» **Document text**:
──────────

Lectures | NSWI143

This page provides more detailed information about individual lectures as well as links to various resources. Students are encouraged to read selected textbook chapters and review slides before the lecture.

Lecture videos

Lecture videos from the academic year 2020/2021 are available in a shared folder on the university SharePoint. Use <your-login>@cuni.cz on the log-in screen where <your-login> is the login name you use to log into the Study Information System (SIS).

Please note that the videos discuss the design of a simple MIPS processor, whereas the lectures and other resources from the academic year 2023/2024 focus on the design of a simple RISC-V processor.

Finally, the videos are meant for your personal use only. Specifically, you are not permitted to redistribute (download and reupload) them in any way.

Digital circuit designs

Digital circuit designs are available for some of the lectures. These are for use with the LogiSim Evolution simulator, version 3.3.0 or later (tested with version 3.8.0). See the lectures below for links to specific designs.

Lecture 1 (Feb 20, 2024)

Agenda
Introduction
- What’s below your program
- Abstraction as a tool
Hennessy & Patterson, Computer Organization and Design
- Chapter 1, Computer Abstractions and Technology

Lecture 2 (Feb 27, 2024)

Computer performance
- Execution (response) time
- Throughput
- Classic performance equation
- Execution time, clocks per instruction (CPI), clock rate
- Amdahl’s law
Hennessy & Patterson, Computer Organization and Design
- Chapter 1, Computer Abstractions and Technology

Lecture 3 (Mar 5, 2024)

Digital circuits
- Combinational circuits
- Logical functions and basic gates
- Fundamental operation: 1-bit addition
- Simple arithmetics: n-bit addition, subtraction
Hennessy & Patterson, Computer Organization and Design (5th ed.)

──────────

» **Your objective**: List every subtopic that the NSWI143 lecture page gives under "Computer performance" for Lecture 2.

» **Records shown**:

──────────

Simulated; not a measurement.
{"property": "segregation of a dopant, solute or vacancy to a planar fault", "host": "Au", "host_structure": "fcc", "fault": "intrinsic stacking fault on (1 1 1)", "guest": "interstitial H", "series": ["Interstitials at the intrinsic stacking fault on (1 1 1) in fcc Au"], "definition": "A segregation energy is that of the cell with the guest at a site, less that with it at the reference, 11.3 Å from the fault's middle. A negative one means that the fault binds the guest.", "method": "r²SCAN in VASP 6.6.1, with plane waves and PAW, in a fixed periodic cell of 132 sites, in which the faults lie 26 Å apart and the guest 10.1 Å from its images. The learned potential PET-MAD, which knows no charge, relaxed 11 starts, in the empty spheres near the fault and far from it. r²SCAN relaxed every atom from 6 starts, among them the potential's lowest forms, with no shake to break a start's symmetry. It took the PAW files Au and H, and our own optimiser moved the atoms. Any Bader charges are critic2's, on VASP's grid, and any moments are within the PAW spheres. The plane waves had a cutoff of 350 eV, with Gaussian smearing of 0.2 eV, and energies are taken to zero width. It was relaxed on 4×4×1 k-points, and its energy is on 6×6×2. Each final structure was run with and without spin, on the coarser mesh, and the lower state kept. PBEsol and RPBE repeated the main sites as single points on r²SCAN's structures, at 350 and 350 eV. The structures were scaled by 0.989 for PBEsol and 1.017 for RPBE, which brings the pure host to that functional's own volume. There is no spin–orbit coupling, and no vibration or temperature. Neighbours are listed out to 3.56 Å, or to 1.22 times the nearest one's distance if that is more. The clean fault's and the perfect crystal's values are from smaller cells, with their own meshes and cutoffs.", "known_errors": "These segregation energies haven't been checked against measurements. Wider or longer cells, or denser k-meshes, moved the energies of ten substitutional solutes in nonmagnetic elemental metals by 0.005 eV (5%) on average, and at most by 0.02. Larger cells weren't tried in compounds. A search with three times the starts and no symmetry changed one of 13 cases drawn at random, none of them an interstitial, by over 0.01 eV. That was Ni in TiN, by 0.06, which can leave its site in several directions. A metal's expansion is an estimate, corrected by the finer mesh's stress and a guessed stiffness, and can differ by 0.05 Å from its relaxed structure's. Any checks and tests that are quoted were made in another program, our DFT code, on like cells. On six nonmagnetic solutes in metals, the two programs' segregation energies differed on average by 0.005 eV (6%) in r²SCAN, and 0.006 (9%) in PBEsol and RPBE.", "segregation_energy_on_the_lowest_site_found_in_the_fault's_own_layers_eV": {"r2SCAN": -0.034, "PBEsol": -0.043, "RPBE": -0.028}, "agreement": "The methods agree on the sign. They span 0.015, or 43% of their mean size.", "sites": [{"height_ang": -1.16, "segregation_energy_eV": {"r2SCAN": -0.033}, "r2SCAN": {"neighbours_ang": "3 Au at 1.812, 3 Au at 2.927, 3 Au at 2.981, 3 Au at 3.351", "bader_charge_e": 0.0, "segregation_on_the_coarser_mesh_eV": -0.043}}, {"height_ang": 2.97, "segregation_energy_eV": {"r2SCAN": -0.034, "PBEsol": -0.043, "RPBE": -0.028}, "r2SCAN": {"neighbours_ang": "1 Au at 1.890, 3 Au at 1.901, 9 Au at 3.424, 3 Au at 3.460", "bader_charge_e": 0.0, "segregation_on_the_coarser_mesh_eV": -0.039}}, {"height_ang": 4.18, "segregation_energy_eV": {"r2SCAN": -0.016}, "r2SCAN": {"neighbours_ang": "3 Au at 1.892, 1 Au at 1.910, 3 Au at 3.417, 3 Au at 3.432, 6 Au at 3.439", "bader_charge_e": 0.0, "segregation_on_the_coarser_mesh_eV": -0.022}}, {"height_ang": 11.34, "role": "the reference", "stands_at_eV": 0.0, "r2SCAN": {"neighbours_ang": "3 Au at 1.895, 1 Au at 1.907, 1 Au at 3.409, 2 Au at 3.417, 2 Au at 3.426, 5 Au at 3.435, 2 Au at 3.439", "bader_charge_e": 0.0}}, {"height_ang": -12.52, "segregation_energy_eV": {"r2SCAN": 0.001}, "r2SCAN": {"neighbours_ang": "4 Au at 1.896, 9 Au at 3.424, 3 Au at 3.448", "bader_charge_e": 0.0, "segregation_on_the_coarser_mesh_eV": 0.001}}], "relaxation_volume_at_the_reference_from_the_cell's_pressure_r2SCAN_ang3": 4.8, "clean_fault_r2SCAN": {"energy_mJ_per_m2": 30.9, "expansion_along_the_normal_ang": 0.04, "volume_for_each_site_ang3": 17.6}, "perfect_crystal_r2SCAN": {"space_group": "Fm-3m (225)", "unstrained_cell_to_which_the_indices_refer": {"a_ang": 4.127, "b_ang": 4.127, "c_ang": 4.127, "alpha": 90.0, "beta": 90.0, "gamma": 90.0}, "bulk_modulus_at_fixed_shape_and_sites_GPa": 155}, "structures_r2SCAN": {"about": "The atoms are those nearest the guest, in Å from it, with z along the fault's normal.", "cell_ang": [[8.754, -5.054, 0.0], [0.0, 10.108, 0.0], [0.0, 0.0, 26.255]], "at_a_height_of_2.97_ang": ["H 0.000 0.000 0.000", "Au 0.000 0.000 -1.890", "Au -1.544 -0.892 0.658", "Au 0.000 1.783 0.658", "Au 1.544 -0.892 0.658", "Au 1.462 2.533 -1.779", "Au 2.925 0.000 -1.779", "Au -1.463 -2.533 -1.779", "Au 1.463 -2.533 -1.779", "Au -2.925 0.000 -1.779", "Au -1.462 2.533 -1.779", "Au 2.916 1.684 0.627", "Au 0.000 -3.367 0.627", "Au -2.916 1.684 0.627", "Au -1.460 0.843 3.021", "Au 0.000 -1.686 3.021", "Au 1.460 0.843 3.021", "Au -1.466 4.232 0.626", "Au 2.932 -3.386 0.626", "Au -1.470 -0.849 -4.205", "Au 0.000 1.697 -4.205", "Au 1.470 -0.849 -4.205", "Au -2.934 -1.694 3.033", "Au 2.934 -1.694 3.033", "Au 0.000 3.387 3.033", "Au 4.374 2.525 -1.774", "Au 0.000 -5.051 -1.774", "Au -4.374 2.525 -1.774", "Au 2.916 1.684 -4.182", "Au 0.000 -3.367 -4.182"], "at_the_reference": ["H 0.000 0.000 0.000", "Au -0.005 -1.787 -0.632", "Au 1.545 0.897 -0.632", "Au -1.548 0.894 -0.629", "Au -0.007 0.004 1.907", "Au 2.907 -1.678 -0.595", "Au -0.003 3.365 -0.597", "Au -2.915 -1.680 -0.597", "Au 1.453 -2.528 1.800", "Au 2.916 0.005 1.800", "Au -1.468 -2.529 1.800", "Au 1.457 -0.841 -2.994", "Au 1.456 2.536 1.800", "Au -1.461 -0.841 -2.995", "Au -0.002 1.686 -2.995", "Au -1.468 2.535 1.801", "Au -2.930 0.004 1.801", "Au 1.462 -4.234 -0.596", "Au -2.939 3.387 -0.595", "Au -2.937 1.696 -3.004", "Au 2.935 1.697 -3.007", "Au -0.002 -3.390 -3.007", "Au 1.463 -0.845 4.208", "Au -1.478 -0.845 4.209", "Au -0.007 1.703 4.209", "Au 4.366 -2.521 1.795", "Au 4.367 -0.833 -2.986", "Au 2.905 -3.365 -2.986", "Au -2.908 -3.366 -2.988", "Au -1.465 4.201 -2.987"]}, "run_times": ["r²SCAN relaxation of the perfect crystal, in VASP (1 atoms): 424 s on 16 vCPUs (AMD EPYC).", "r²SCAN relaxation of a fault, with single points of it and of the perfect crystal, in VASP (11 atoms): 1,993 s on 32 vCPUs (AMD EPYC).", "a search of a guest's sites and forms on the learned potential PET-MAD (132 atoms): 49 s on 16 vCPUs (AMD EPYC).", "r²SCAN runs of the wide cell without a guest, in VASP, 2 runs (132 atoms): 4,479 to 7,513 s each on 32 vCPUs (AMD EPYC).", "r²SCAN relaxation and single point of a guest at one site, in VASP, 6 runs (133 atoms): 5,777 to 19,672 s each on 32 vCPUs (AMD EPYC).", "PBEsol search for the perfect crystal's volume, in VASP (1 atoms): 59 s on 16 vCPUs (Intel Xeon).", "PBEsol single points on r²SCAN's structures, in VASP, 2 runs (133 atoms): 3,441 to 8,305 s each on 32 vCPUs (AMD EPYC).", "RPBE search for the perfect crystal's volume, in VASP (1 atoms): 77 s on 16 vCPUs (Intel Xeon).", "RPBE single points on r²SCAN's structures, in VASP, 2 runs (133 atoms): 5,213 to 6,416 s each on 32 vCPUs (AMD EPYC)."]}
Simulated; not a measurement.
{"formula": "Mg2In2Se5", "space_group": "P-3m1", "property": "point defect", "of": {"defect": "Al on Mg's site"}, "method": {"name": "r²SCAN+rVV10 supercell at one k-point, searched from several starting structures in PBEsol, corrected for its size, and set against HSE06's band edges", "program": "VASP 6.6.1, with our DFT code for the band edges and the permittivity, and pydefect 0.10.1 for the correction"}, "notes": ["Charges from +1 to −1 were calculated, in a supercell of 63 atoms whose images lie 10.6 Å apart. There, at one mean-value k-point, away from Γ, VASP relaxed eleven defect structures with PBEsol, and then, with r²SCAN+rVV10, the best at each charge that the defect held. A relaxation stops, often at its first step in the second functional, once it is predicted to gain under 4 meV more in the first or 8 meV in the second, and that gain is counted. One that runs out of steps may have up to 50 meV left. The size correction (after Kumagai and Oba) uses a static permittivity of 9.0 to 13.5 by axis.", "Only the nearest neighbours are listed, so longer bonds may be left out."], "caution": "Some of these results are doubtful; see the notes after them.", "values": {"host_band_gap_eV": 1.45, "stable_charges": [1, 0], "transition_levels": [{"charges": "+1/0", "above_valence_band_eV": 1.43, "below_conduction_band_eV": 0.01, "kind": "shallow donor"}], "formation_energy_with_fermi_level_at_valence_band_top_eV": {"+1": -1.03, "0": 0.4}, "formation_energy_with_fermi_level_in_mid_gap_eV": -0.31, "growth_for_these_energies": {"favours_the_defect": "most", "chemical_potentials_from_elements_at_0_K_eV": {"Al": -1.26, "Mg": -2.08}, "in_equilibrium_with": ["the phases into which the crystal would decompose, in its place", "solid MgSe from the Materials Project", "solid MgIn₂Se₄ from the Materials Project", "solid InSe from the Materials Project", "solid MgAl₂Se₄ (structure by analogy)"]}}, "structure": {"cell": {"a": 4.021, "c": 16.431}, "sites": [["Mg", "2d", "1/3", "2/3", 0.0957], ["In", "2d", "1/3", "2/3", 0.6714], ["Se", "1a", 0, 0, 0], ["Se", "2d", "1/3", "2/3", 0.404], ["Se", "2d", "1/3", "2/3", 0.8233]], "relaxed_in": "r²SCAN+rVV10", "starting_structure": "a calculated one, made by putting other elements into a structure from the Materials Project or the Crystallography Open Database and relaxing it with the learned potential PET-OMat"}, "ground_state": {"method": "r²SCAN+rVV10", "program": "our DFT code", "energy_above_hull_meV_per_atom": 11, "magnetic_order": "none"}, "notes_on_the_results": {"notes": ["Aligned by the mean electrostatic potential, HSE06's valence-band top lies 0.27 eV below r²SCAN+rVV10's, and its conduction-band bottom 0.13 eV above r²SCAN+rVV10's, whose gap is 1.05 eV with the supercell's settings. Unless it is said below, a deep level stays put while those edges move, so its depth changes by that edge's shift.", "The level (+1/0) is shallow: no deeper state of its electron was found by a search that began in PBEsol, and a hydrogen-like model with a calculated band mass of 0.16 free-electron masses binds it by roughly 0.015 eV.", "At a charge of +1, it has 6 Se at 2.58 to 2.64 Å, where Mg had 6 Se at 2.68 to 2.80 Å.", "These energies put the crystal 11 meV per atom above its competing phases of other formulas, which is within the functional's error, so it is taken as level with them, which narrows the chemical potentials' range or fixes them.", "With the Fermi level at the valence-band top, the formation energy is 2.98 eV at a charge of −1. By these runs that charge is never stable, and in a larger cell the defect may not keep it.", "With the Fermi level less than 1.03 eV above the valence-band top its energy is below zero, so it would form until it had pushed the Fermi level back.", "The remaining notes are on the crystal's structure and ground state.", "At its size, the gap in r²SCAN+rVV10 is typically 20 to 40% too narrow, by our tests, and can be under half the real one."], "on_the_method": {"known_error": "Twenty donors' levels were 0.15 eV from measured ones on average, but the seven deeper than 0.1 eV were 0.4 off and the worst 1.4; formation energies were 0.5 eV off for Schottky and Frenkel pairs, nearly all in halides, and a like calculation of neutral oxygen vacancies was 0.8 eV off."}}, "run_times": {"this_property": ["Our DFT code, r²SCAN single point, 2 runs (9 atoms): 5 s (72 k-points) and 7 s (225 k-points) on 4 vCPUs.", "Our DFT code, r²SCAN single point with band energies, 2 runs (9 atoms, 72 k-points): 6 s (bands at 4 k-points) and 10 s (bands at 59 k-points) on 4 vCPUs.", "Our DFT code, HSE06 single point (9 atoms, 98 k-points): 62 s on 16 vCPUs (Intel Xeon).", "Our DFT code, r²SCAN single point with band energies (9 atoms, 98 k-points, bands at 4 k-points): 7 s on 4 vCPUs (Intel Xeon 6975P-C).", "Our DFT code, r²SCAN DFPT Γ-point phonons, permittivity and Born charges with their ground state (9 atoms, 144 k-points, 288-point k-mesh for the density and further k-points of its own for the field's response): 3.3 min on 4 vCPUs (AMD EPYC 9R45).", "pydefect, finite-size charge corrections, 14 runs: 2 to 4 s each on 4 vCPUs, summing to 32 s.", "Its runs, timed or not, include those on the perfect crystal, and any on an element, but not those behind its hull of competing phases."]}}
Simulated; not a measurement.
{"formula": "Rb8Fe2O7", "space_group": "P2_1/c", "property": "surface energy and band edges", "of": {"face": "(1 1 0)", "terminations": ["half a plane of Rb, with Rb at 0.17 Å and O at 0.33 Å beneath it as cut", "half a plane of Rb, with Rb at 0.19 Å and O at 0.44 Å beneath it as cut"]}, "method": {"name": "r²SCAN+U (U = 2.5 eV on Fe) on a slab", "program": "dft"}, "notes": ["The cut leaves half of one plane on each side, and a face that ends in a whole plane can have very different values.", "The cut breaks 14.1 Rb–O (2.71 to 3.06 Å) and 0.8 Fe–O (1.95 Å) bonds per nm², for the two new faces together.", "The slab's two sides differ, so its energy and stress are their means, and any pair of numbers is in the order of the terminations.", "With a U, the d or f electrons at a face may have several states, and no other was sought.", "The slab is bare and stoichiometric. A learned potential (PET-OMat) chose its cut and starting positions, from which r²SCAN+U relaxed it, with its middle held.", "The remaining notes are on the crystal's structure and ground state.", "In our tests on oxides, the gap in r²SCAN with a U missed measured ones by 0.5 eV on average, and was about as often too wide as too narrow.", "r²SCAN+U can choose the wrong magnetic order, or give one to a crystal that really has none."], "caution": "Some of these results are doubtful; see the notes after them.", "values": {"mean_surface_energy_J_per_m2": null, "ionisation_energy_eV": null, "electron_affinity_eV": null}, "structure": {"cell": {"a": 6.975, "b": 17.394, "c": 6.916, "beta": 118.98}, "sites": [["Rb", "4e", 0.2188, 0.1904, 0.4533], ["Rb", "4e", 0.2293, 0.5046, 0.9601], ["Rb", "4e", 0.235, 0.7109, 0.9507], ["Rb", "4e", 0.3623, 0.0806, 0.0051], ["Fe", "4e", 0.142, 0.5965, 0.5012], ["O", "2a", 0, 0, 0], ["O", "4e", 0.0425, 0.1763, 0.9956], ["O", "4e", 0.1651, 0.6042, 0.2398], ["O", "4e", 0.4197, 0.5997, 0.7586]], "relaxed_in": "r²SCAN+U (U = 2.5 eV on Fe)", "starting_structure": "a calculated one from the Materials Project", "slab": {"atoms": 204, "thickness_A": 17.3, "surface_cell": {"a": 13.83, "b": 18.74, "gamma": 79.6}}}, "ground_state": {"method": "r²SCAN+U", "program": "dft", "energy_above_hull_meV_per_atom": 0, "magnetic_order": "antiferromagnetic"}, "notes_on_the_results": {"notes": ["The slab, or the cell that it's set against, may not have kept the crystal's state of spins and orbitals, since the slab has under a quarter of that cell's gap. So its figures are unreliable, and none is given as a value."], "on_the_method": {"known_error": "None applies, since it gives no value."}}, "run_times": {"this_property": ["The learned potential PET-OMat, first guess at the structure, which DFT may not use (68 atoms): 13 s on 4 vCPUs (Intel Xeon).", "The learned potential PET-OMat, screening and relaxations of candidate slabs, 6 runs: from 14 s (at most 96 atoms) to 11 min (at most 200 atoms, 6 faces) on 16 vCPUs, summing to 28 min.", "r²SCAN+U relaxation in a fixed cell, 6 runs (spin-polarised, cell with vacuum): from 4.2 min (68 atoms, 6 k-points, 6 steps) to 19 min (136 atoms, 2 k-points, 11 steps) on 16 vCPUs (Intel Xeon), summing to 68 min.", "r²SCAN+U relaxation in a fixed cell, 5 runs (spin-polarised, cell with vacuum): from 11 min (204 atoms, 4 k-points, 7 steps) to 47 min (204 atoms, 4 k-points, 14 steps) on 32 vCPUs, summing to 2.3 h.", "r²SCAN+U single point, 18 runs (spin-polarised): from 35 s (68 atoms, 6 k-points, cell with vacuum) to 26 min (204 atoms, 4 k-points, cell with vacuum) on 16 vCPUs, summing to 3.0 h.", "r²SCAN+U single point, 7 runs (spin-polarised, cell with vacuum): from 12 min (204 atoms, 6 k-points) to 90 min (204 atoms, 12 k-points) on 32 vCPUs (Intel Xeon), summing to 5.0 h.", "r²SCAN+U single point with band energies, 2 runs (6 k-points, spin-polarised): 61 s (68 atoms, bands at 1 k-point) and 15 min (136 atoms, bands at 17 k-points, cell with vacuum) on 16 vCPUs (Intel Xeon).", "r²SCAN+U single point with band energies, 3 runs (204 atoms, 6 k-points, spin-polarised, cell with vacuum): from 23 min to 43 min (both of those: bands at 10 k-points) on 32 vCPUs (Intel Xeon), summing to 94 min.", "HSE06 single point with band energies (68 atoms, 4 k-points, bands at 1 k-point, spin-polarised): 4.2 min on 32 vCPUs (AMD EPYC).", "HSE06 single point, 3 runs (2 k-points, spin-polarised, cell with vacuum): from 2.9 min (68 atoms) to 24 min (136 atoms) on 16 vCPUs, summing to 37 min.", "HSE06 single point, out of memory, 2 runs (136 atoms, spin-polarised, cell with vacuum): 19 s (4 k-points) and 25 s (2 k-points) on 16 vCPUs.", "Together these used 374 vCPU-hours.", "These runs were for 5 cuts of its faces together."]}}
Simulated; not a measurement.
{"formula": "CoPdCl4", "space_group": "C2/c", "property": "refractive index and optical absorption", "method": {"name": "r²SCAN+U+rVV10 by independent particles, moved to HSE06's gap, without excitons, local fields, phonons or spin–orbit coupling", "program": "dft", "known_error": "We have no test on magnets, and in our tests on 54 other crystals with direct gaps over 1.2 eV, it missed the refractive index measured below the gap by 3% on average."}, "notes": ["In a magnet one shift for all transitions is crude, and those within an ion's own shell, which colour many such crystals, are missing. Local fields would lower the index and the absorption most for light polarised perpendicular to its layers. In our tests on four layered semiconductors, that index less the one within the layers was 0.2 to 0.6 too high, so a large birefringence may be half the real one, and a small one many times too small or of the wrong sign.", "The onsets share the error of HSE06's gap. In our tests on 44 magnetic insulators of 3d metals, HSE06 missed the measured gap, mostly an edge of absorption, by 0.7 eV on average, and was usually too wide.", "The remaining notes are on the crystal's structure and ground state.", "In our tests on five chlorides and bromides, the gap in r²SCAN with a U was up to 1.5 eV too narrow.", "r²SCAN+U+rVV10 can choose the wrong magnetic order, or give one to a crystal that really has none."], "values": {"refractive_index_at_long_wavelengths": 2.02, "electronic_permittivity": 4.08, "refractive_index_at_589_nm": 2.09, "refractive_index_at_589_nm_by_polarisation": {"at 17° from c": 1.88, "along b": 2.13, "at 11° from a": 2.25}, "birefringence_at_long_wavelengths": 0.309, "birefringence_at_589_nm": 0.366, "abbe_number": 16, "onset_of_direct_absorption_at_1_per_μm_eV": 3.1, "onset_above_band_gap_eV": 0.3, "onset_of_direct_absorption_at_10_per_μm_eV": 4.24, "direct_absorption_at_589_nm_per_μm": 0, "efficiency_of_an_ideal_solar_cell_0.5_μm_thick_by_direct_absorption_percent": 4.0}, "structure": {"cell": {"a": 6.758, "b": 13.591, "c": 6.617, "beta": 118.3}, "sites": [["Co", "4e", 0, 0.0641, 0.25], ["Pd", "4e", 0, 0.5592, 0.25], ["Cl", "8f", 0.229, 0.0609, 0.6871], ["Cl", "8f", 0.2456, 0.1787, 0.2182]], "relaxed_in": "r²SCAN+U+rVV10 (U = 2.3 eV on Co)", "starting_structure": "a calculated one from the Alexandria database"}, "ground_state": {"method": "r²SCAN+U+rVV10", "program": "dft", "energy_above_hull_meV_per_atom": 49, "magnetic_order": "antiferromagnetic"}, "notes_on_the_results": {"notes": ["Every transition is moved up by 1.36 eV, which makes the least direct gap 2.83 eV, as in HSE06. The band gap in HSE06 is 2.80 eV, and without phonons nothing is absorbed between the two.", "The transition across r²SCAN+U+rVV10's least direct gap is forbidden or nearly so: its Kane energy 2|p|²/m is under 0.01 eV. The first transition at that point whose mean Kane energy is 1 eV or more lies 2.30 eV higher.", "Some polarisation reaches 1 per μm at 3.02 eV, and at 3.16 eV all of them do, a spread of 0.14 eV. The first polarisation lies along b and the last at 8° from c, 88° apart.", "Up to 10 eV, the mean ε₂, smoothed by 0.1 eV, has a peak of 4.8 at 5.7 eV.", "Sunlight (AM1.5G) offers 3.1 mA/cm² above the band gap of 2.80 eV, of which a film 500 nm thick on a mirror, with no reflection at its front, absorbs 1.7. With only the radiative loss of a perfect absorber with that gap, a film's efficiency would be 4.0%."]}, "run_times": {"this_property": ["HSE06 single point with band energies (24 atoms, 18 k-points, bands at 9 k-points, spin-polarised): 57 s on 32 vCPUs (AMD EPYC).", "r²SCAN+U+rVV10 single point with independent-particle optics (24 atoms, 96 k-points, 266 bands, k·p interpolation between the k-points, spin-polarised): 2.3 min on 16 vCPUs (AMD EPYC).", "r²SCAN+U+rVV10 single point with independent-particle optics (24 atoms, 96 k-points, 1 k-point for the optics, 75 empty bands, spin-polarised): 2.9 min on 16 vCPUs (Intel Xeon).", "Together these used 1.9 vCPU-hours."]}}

──────────

» **Answer section**:
- Execution (response) time
- Throughput
- Classic performance equation
- Execution time, clocks per instruction (CPI), clock rate
- Amdahl’s law